3. NACC Not in Fact Peer
Reviewed, the Record Makes Clear
Finally, NACC suffers from having received no authentic
peer review, in violation of FDQA’s “objectivity” and “utility”
requirements. As “influential scientific or statistical
information”, for these reasons NACC also fails the “reproducibility” standard,
setting forth transparency regarding data and methods of analysis, “a quality
standard above and beyond some peer review quality standards.”
Once an advisory committee was chartered pursuant to the
Federal Advisory Committee Act (FACA) in 1998, Dr. John Gibbons’ communication
of January 8, 1998 to the first Designated Federal Officer (DFO) Dr. Robert
Corell indicates a sense of urgency was communicated to the panel by political
officials. Further, statements in the
record and major media outlets, including but in no way limited to those from
certain anonymous if purportedly well placed sources, indicate a perception
among involved scientists that political pressures drove the timing and even
content of this draft document. This is
manifested by the lack of opportunity to comment for parties whose comment was
formally requested as part of a “peer review” of NACC.
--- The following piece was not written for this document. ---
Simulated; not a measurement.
{"formula": "HfZrSi", "space_group": "P-62m", "property": "optical response and colour of a metal", "method": {"name": "r²SCAN", "program": "dft", "known_error": "In our tests on 21 metals, its reflectance near 633 nm missed the measured one by 4 percentage points in the median, but by 19 to 28 in copper, TiN and AuAl₂, and in an earlier test by 38 in VN."}, "notes": ["The spectrum is that of independent particles, without local fields or spin–orbit coupling. The free electrons' damping isn't calculated, but taken as 0.1 eV. The transitions between bands are smeared by 0.1 eV, and their lifetimes, which would smooth peaks and dips, are left out.", "A reflectance is a flat surface's at normal incidence, and the colour is that of its mirror reflection in daylight. They and ε are means over polarisations. The film is free-standing and has that mean ε, and the sunlight is AM1.5G. The sphere is far smaller than the wavelength, and a value for a range is a mean over photon energy. The dip is the lowest clear local minimum from 390 to 750 nm, and its place is only rough.", "The lowest plasmon is taken as the first energy at which ε₁ rises through zero with an ε₂ under 2, or under 5 if that zero is sharp. The strongest peak of energy loss can lie far higher. Over 8 eV ε₁ often grazes zero, so the plasmon can be many eV wide, and another zero could have counted. Its energy hasn't been tested against measurement."], "values": {"unscreened_plasma_energy_of_free_electrons_eV": 2.89, "least_unscreened_plasma_energy_over_polarisations_eV": 1.91, "polarisation_of_plasmon_and_onset": "along c", "lowest_plasmon_eV": 17.6, "interband_onset_eV": null, "reflectance_percent": {"450 nm": 40, "550 nm": 61, "633 nm": 61, "650 nm": 60}, "permittivity_at_633_nm": {"ε1": -1.1, "ε2": 31}, "dip_in_reflectance": {"wavelength_nm": 420, "reflectance_percent": 35}, "interband_ε2": {"0.5 eV": 43, "0.75 eV": 26, "1 eV": 18, "1.25 eV": 21, "1.5 eV": 29, "2 eV": 30, "3 eV": 9.5, "5 eV": 8.2}, "plasmonic_quality_−ε1/ε2_at_633_nm": 0.03, "colour_CIELAB": {"L*": 81, "a*": -5, "b*": 19, "C*": 20}, "sunlight_absorbed_by_an_opaque_piece_percent": 46, "daylight_through_a_10_nm_film_percent": 21, "width_of_hyperbolic_range_eV": 0.0, "absorption_of_a_small_sphere_in_water_um2_per_um3": {"400 to 700 nm": 16, "700 to 1350 nm": 3.6}, "mean_interband_ε2_from_800_to_2500_nm": 25}, "structure": {"cell": {"a": 7.305, "c": 3.761}, "sites": [["Hf", "3f", 0.2542, 0, 0], ["Zr", "3g", 0.5947, 0, 0.5], ["Si", "1b", 0, 0, 0.5], ["Si", "2c", "1/3", "2/3", 0]], "relaxed_in": "r²SCAN", "starting_structure": "a calculated one from the Alexandria database"}, "ground_state": {"method": "r²SCAN", "program": "dft", "energy_above_hull_meV_per_atom": 25, "magnetic_order": "none"}, "notes_on_the_results": {"notes": ["The free electrons' plasma energy is 2.89 eV (1.9 across c and 4.2 along c). The plasmon is given for light polarised along c, where the crystal conducts best. That polarisation's ε₁ first rises through zero at 0.92 eV, but with an ε₂ of 15 that is too damped to count as a plasmon. The lowest zero that is sharp, or has little loss, is the plasmon at 17.60 eV.", "Up to 8 eV, the mean ε₂ of the transitions between bands has local peaks of 35 at 1.8 eV, 15 at 3.4 eV and 9.3 at 7.5 eV. For light polarised along c, the ε₂ of the transitions between bands is already over 1 at 0.3 eV, the lowest energy that is looked at, so no onset is given. A clear window, in which it stays under 1 just above the plasmon, is looked for only where the plasmon lies under 5 eV.", "At 633 nm, by axis, ε is −2.5 + 34i across c and 1.8 + 26i along c. Depending on the polarisation, it reflects 63% across c and 57% along c, a contrast of 6 points.", "Between 0.5 and 5 eV, a small sphere of it in water absorbs with its most prominent peak at 2.65 eV, where its cross-section for each volume is 25 μm² per μm³ and ε is −0.68 + 10i for the polarisation that absorbs most. By 5 eV that cross-section has risen further, to 60. The sphere's plasmon needs ε₁ near −3.5 and a small ε₂.", "From 3.51 eV to 4.76 eV, ε₁ is negative for one polarisation and positive for another, and that is the widest of several such stretches. But to count as hyperbolic it has to be larger in size than ε₂ in both, and no such range is 0.05 eV wide. Within that stretch it comes nearest at 4.31 eV, where ε is −1.9 + 12i across c and 1.9 + 12i along c.", "The remaining notes are on the crystal's structure and ground state.", "Another structure of this formula, one from Alexandria in space group Fmmm, lies 22 meV per atom below the crystal."]}, "run_times": {"this_property": ["r²SCAN single point with independent-particle optics (9 atoms, 432 k-points, 145 bands, k·p interpolation between the k-points): 98 s on 4 vCPUs (Intel Xeon)."]}}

This sense of urgency is reflected in, among other
places, comments the Cooler Heads Coalition obtained via the Freedom of
Information Act, made by parties from the National Laboratories asked by the
Department of Energy to comment on the Draft.
In addition to an emphasis on speed as opposed to deliberation, the
report’s emphasis on “possible calamities” to the detriment of balancing
comments which were widely offered, and rampant criticism of the reliance on
only two significantly divergent models for the pronouncements made, these
comments are exemplified by the following samples from well over a dozen such
complaints accessed through FOIA, also received by and in the possession of
USGCRP:
1)
“This review was constrained to be performed
within a day and a half. This is not an
adequate amount of time to perform the quality of review that should be
performed on this size document” (Ronald N. Kickert, 12/08/99);
2)
“During
this time, I did not have time to review the two Foundation Document Chapters”
(Kickert, 12/20/99);
3)
“Given
the deadline I have been given for these comments, I have not been able to read
this chapter in its entirety” (William T. Pennell);
4)
“UNFORTUNATELY, THIS DOCUMENT IS NOT READY
FOR RELEASE WITHOUT MAJOR CHANGES” (CAPS and bold in original)(Jae
Edmonds);
5)
“This
is not ready to go!” (William M. Putman).
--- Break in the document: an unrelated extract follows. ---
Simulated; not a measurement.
{"series": "Gases splitting across Si–C in organosilicate glass (SiCOH) with CH₂ as a quarter of its bridges", "what_changes": "the gas", "about": "These values are gathered from the members' own records, and the series may have further members that aren't given here. A pair of members is compared in the methods that have both. The methods disagree on it if two put it in opposite orders, each by more than any stated margin, and it's otherwise too close to tell if one is within that margin. Signs are counted likewise. A percentage is null where the mean size is within the margin. Agreement between methods doesn't show that they're right.", "quantities": [{"quantity": "the lowest top over the free gas, in eV", "methods_and_checks": ["Plane-wave PAW DFT in VASP 6.6.1, at Γ, in periodic amorphous cells with no surface, which a learned potential quenched or annealed and DFT relaxed. The learned potential PET-MAD searched the bonds, and r²SCAN+rVV10 repeated a few. The other methods are single points at its structures. A molecule H–Y splits across a bond M–X, to give M–Y and X–H. It reacts, with no second one to help it, and energies have no zero-point term. A top is a path's highest saddle, and its barrier counts from the lowest minimum found before it, inside the film. A lowest value is among the few bonds that DFT repeated, and a typical one is a mean over about three near the potential's median. Energies over the free gas include the strain of making room in a cell of fixed volume, which a surface would spare, and which can outweigh the bonds' own energies in a dense film or for a large molecule. At a metal, Y usually ends among several cations, of which M is only one and needn't be the nearest, so a film's different bonds can give much the same products. In a silicate X may have no second Si, so that the reaction there cuts no bridge between two Si. These reactions missed our thin check against measurements: the lowest energies of reaction were about 1.1 eV (530%) too low, the measured ones lay between our lowest and typical ones, and one of three orders was wrong. In small molecules all four functionals put such tops about 0.2 eV (15%) under CCSD(T)'s, so their agreement doesn't bound the error. A typical value is also unsure by about 0.2 eV (11 to 27%), from the choice of bonds. In films with a metal, a harder search moved values by up to 0.4 eV (about half their size), and a large molecule's typical ones by far more."], "members": [{"member": "H₂", "r²SCAN+rVV10": 2.59, "r²SCAN": 2.67, "rev-vdW-DF2": 2.6, "PBE0-D3(BJ)": 2.59}, {"member": "NH₃", "r²SCAN+rVV10": 1.55, "r²SCAN": 1.77, "rev-vdW-DF2": 1.51, "PBE0-D3(BJ)": 1.54}, {"member": "H₂O", "r²SCAN+rVV10": 1.47, "r²SCAN": 1.65, "rev-vdW-DF2": 1.53, "PBE0-D3(BJ)": 1.59}, {"member": "HF", "r²SCAN+rVV10": 1.06, "r²SCAN": 1.19, "rev-vdW-DF2": 1.13, "PBE0-D3(BJ)": 1.22}, {"member": "HCl", "r²SCAN+rVV10": 1.07, "r²SCAN": 1.32, "rev-vdW-DF2": 1.06, "PBE0-D3(BJ)": 1.15}], "agreement": {"margin": 0.1, "all methods": {"on_each_member's_sign": {"agree": 5, "disagree": 0}, "on_each_pair's_order": {"agree": 8, "disagree": 0, "too_close_to_tell": 2}}, "r²SCAN against r²SCAN+rVV10": {"on_each_member's_sign": {"agree": 5, "disagree": 0}, "on_each_pair's_order": {"agree": 8, "disagree": 0, "too_close_to_tell": 2}, "mean_difference": 0.172, "mean_absolute_difference_as_percent_of_the_mean_size": 11.1, "mean_absolute_difference_in_changes_between_members_as_percent_of_their_mean_size": 12.1}, "rev-vdW-DF2 against r²SCAN+rVV10": {"on_each_member's_sign": {"agree": 5, "disagree": 0}, "on_each_pair's_order": {"agree": 8, "disagree": 0, "too_close_to_tell": 2}, "mean_difference": 0.018, "mean_absolute_difference_as_percent_of_the_mean_size": 2.5, "mean_absolute_difference_in_changes_between_members_as_percent_of_their_mean_size": 8.2}, "PBE0-D3(BJ) against r²SCAN+rVV10": {"on_each_member's_sign": {"agree": 5, "disagree": 0}, "on_each_pair's_order": {"agree": 8, "disagree": 0, "too_close_to_tell": 2}, "mean_difference": 0.07, "mean_absolute_difference_as_percent_of_the_mean_size": 4.8, "mean_absolute_difference_in_changes_between_members_as_percent_of_their_mean_size": 13.0}}}, {"quantity": "the barrier at the bond with the lowest top, in eV", "methods_and_checks": ["Plane-wave PAW DFT in VASP 6.6.1, at Γ, in periodic amorphous cells with no surface, which a learned potential quenched or annealed and DFT relaxed. The learned potential PET-MAD searched the bonds, and r²SCAN+rVV10 repeated a few. The other methods are single points at its structures. A molecule H–Y splits across a bond M–X, to give M–Y and X–H. It reacts, with no second one to help it, and energies have no zero-point term. A top is a path's highest saddle, and its barrier counts from the lowest minimum found before it, inside the film. A lowest value is among the few bonds that DFT repeated, and a typical one is a mean over about three near the potential's median. Energies over the free gas include the strain of making room in a cell of fixed volume, which a surface would spare, and which can outweigh the bonds' own energies in a dense film or for a large molecule. At a metal, Y usually ends among several cations, of which M is only one and needn't be the nearest, so a film's different bonds can give much the same products. In a silicate X may have no second Si, so that the reaction there cuts no bridge between two Si. These reactions missed our thin check against measurements: the lowest energies of reaction were about 1.1 eV (530%) too low, the measured ones lay between our lowest and typical ones, and one of three orders was wrong. In small molecules all four functionals put such tops about 0.2 eV (15%) under CCSD(T)'s, so their agreement doesn't bound the error. A typical value is also unsure by about 0.2 eV (11 to 27%), from the choice of bonds. In films with a metal, a harder search moved values by up to 0.4 eV (about half their size), and a large molecule's typical ones by far more."], "members": [{"member": "H₂", "r²SCAN+rVV10": 2.59, "r²SCAN": 2.58, "rev-vdW-DF2": 2.57, "PBE0-D3(BJ)": 2.6}, {"member": "NH₃", "r²SCAN+rVV10": 0.75, "r²SCAN": 0.75, "rev-vdW-DF2": 0.73, "PBE0-D3(BJ)": 0.74}, {"member": "H₂O", "r²SCAN+rVV10": 1.99, "r²SCAN": 2.02, "rev-vdW-DF2": 2.03, "PBE0-D3(BJ)": 2.1}, {"member": "HF", "r²SCAN+rVV10": 1.6, "r²SCAN": 1.6, "rev-vdW-DF2": 1.59, "PBE0-D3(BJ)": 1.68}, {"member": "HCl", "r²SCAN+rVV10": 1.39, "r²SCAN": 1.41, "rev-vdW-DF2": 1.32, "PBE0-D3(BJ)": 1.46}], "agreement": {"margin": 0.1, "all methods": {"on_each_member's_sign": {"agree": 5, "disagree": 0}, "on_each_pair's_order": {"agree": 10, "disagree": 0}}, "r²SCAN against r²SCAN+rVV10": {"on_each_member's_sign": {"agree": 5, "disagree": 0}, "on_each_pair's_order": {"agree": 10, "disagree": 0}, "mean_difference": 0.008, "mean_absolute_difference_as_percent_of_the_mean_size": 0.7, "mean_absolute_difference_in_changes_between_members_as_percent_of_their_mean_size": 2.3}, "rev-vdW-DF2 against r²SCAN+rVV10": {"on_each_member's_sign": {"agree": 5, "disagree": 0}, "on_each_pair's_order": {"agree": 10, "disagree": 0}, "mean_difference": -0.016, "mean_absolute_difference_as_percent_of_the_mean_size": 1.9, "mean_absolute_difference_in_changes_between_members_as_percent_of_their_mean_size": 5.4}, "PBE0-D3(BJ) against r²SCAN+rVV10": {"on_each_member's_sign": {"agree": 5, "disagree": 0}, "on_each_pair's_order": {"agree": 10, "disagree": 0}, "mean_difference": 0.052, "mean_absolute_difference_as_percent_of_the_mean_size": 3.4, "mean_absolute_difference_in_changes_between_members_as_percent_of_their_mean_size": 7.2}}}, {"quantity": "the lowest energy of reaction, in eV", "methods_and_checks": ["Plane-wave PAW DFT in VASP 6.6.1, at Γ, in periodic amorphous cells with no surface, which a learned potential quenched or annealed and DFT relaxed. The learned potential PET-MAD searched the bonds, and r²SCAN+rVV10 repeated a few. The other methods are single points at its structures. A molecule H–Y splits across a bond M–X, to give M–Y and X–H. It reacts, with no second one to help it, and energies have no zero-point term. A top is a path's highest saddle, and its barrier counts from the lowest minimum found before it, inside the film. A lowest value is among the few bonds that DFT repeated, and a typical one is a mean over about three near the potential's median. Energies over the free gas include the strain of making room in a cell of fixed volume, which a surface would spare, and which can outweigh the bonds' own energies in a dense film or for a large molecule. At a metal, Y usually ends among several cations, of which M is only one and needn't be the nearest, so a film's different bonds can give much the same products. In a silicate X may have no second Si, so that the reaction there cuts no bridge between two Si. These reactions missed our thin check against measurements: the lowest energies of reaction were about 1.1 eV (530%) too low, the measured ones lay between our lowest and typical ones, and one of three orders was wrong. In small molecules all four functionals put such tops about 0.2 eV (15%) under CCSD(T)'s, so their agreement doesn't bound the error. A typical value is also unsure by about 0.2 eV (11 to 27%), from the choice of bonds. In films with a metal, a harder search moved values by up to 0.4 eV (about half their size), and a large molecule's typical ones by far more."], "members": [{"member": "H₂", "r²SCAN+rVV10": -0.14, "r²SCAN": -0.08, "rev-vdW-DF2": -0.11,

These comments reflect an alarming implication of timing
over substance, and of a product whose final content appears
predetermined. Patrick Michaels’
comments, and the absence of apparent change in response to his alarming
findings, reinforces this troubling reality.
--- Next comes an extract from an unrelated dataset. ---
since r²SCAN misplaces such a shell. At a charge of +1 a state with four unpaired electrons lay lowest in PBEsol, but had some of its charge in a band. So the one that was kept, with two unpaired electrons, may be an excited state, and that charge more stable than it seems.", "With the Fermi level at the valence-band top, the formation energy is 4.68 eV at a charge of −3. By these runs that charge is never stable, and in a larger cell the defect may not keep it.", "At a charge of +1, where it isn't stable, the last carriers may be the band's own, which only so small a cell holds near the defect.", "The chemical potentials rest on energies at 0 K in r²SCAN, by our DFT code, of the elements, the host and any competing phases, each relaxed within its symmetry and searched for lower magnetic states in small cells. Those phases were picked from lists of known and predicted crystals by earlier calculations and learned potentials' estimates, so one may have been missed. Unmeasured cells that seem to be only the host with a little of the guest weren't counted."], "on HSE06": ["Our DFT code then relaxed the perfect cell and seven of the defect's structures in HSE06, on the same lattice. The perfect cell's atoms hardly moved. The valence-band top is the perfect cell's highest level, moved by HSE06's step from its k-point to the true top, and the gap of 0.8 eV is HSE06's by our DFT code.", "At each structure's end our DFT code searched for a lower electronic state, with the net spin free. The atoms were held in that search, so it can miss a state that is lower only once they have moved. At a charge of +1 it found a state 0.18 eV lower, with a net moment of 4.0 μB, which isn't counted, since a carrier is in a band or a wide orbital there, which gains too much by exchange with itself in so small a cell.", "As the Fermi level rises through the gap, the defect's charge goes from 0 to −1, then −2. (0/−1) lies 0.09 eV above the valence-band top and 0.66 eV below the conduction-band bottom. (−1/−2) lies 0.71 eV above the valence-band top and 0.05 eV below the conduction-band bottom. No positive state was found to be stable in the gap.", "Counting from the valence-band top, the study from r²SCAN's energies, in the same gap, has (0/−1) at 0.17 eV.", "At a charge of 0, with three unpaired electrons and 79% of the atoms' spin on one Mn, it has 4 Ge at 2.47 to 2.50 Å, where Ge had 4 Ge at 2.46 Å. At a charge of −1, with four unpaired electrons and 89% of the atoms' spin on one Mn, it has 4 Ge at 2.46 Å, where Ge had 4 Ge at 2.46 Å. At a charge of −2, with five unpaired electrons and 88% of the atoms' spin on one Mn, it has 4 Ge at 2.42 to 2.46 Å, where Ge had 4 Ge at 2.46 Å.", "In HSE06 some of the charge is in a band at a charge of −3, so that state is left out.", "The defect's own relaxation in HSE06 gained 0.08 eV at +1, 0.05 eV at 0, 0.03 eV at −1 and 0.02 eV at −2.", "Where Mn has a partly filled d or f shell, its levels are less sure, since its starting structures and spins come from semilocal functionals, and a hybrid too can misplace such a shell. That near the conduction-band bottom, and at so high a charge, (−1/−2) may not lie in the gap at all, given the error of the correction for the cell's size."], "on DD-RSH-CAM": ["Our DFT code then relaxed the perfect cell and seven of the defect's structures in DD-RSH-CAM, on the same lattice. The perfect cell's atoms hardly moved. The valence-band top is the perfect cell's highest level, moved by DD-RSH-CAM's step from its k-point to the true top, and the gap of 0.7 eV is DD-RSH-CAM's by our DFT code. DD-RSH-CAM's share of exact exchange falls from 100% at short range to 6% at long range, which is the inverse of the crystal's electronic permittivity, and is half way between at 0.4 Å.", "At each structure's end our DFT code searched for a lower electronic state, with the net spin free. The atoms were held in that search, so it can miss a state that is lower only once they have moved. At a charge of +1 the state that counts is that search's, with four unpaired electrons, and lies 0.41 eV below the state with two unpaired electrons from which the search began, which is part of its gain on relaxing.", "As the Fermi level rises through the gap, the defect's charge goes from 0 to −1, then −2. (0/−1) lies 0.07 eV above the valence-band top and 0.64 eV below the conduction-band bottom. (−1/−2) lies 0.68 eV above the valence-band top and 0.03 eV below the conduction-band bottom. No positive state was found to be stable in the gap (though the crossing (+1/0) lies only 0.05 eV inside the valence band).", "Counting from the valence-band top, the study from r²SCAN's energies, in HSE06's gap of 0.8 eV, has (0/−1) at 0.17 eV. That puts (0/−1) 0.59 eV below HSE06's conduction-band bottom.", "At a charge of 0, with three unpaired electrons and 76% of the atoms' spin on one Mn, it has 4 Ge at 2.51 to 2.55 Å, where Ge had 4 Ge at 2.46 Å. At a charge of −1, with four unpaired electrons and 88% of the atoms' spin on one Mn, it has 4 Ge at 2.49 Å, where Ge had 4 Ge at 2.46 Å. At a charge of −2, with five unpaired electrons and 92% of the atoms' spin on one Mn, it has 4 Ge at 2.45 to 2.48 Å, where Ge had 4 Ge at 2.46 Å.", "In DD-RSH-CAM some of the charge is in a band at a charge of −3, so that state is left out.", "The defect's own relaxation in DD-RSH-CAM gained 0.59 eV at +1, 0.14 eV at 0, 0.09 eV at −1 and 0.07 eV at −2.", "Where Mn has a partly filled d or f shell, its levels are less sure, since its starting structures and spins come from semilocal functionals, and a hybrid too can misplace such a shell. That near the conduction-band bottom, and at so high a charge, (−1/−2) may not lie in the gap at all, given the error of the correction for the cell's size."]}, "run_times": ["HSE06 single point, with a search for lower states, in our DFT code (54 atoms): 15 s on one H200.", "HSE06 relaxation, with a search for lower states, in our DFT code, 2 runs (54 atoms): 12 to 20 s each on one H100.", "HSE06 band edges of the host in our DFT code (2 atoms): 5 s on 16 vCPUs (AMD EPYC).", "HSE06 relaxation, with a search for lower states, in our DFT code, 6 runs (54 atoms): 22 to 49 s each on one H200.", "DD-RSH-CAM single point, with a search for lower states, in our DFT code (54 atoms): 23 s on one H100.", "DD-RSH-CAM relaxation, with a search for lower states, in our DFT code, 8 runs (54 atoms): 14 to 49 s each on one H200.", "DD-RSH-CAM band edges of the host in our DFT code (2 atoms): 5 s on 16 vCPUs (AMD EPYC).", "HSE06 single point of a reference in our DFT code, 2 runs (2 to 29 atoms): 18 to 716 s each on 8 vCPUs (AMD EPYC).", "r²SCAN single point, with a search for lower states, in our DFT code, 3 runs (54 atoms): 45 to 80 s each on 8 vCPUs (AMD EPYC).", "r²SCAN single point of a reference in our DFT code, 2 runs (2 to 29 atoms): 3 to 75 s each on 8 vCPUs (AMD EPYC)."]}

Notably, the product was released and continues to be disseminated
without offering an actual peer review or otherwise addressing the concerns
expressed.
In
conclusion, the National Assessment on Climate Change fails to meet FDQA and/or
OMB and Commerce/NOAA Guidelines regarding Data Quality. As a consequence, Commerce/ NOAA must
immediately cease electronic and other dissemination of the unacceptable data
provided by the National Assessment on Climate Change, as defined by OMB, and
now Commerce and NOAA, and described, supra.
Sincerely,
Christopher C. Horner
Counsel
202.331.2260
enc
[1] House Report 106-379, the
conference report accompanying H.R. 2684, Department of Veterans Affairs and
Housing and Urban Development, and Independent Agencies Appropriations Act,
2000 (Pub.L. 106-74), p. 137.
[2] As established in CEI et al. v. Clinton, Congress detailed for USGCRP its more obvious scientific failures which ensure that NACC now violates FDQA, noting USGCRP’s apparent failure to comply with such conditions and seeking assurance that such circumstances would be remedied. USGCRP via OSTP drafted a response to House Science Committee Chairman Sensenbrenner, evasively failing to specifically address the concerns raised by these Members. Chairmen Sensenbrenner and Calvert specifically took issue and/or disputed these non-responses in the July 20, 2000 letter, reiterating their request for compliance with the law’s requirements. Nonetheless, the failings persist.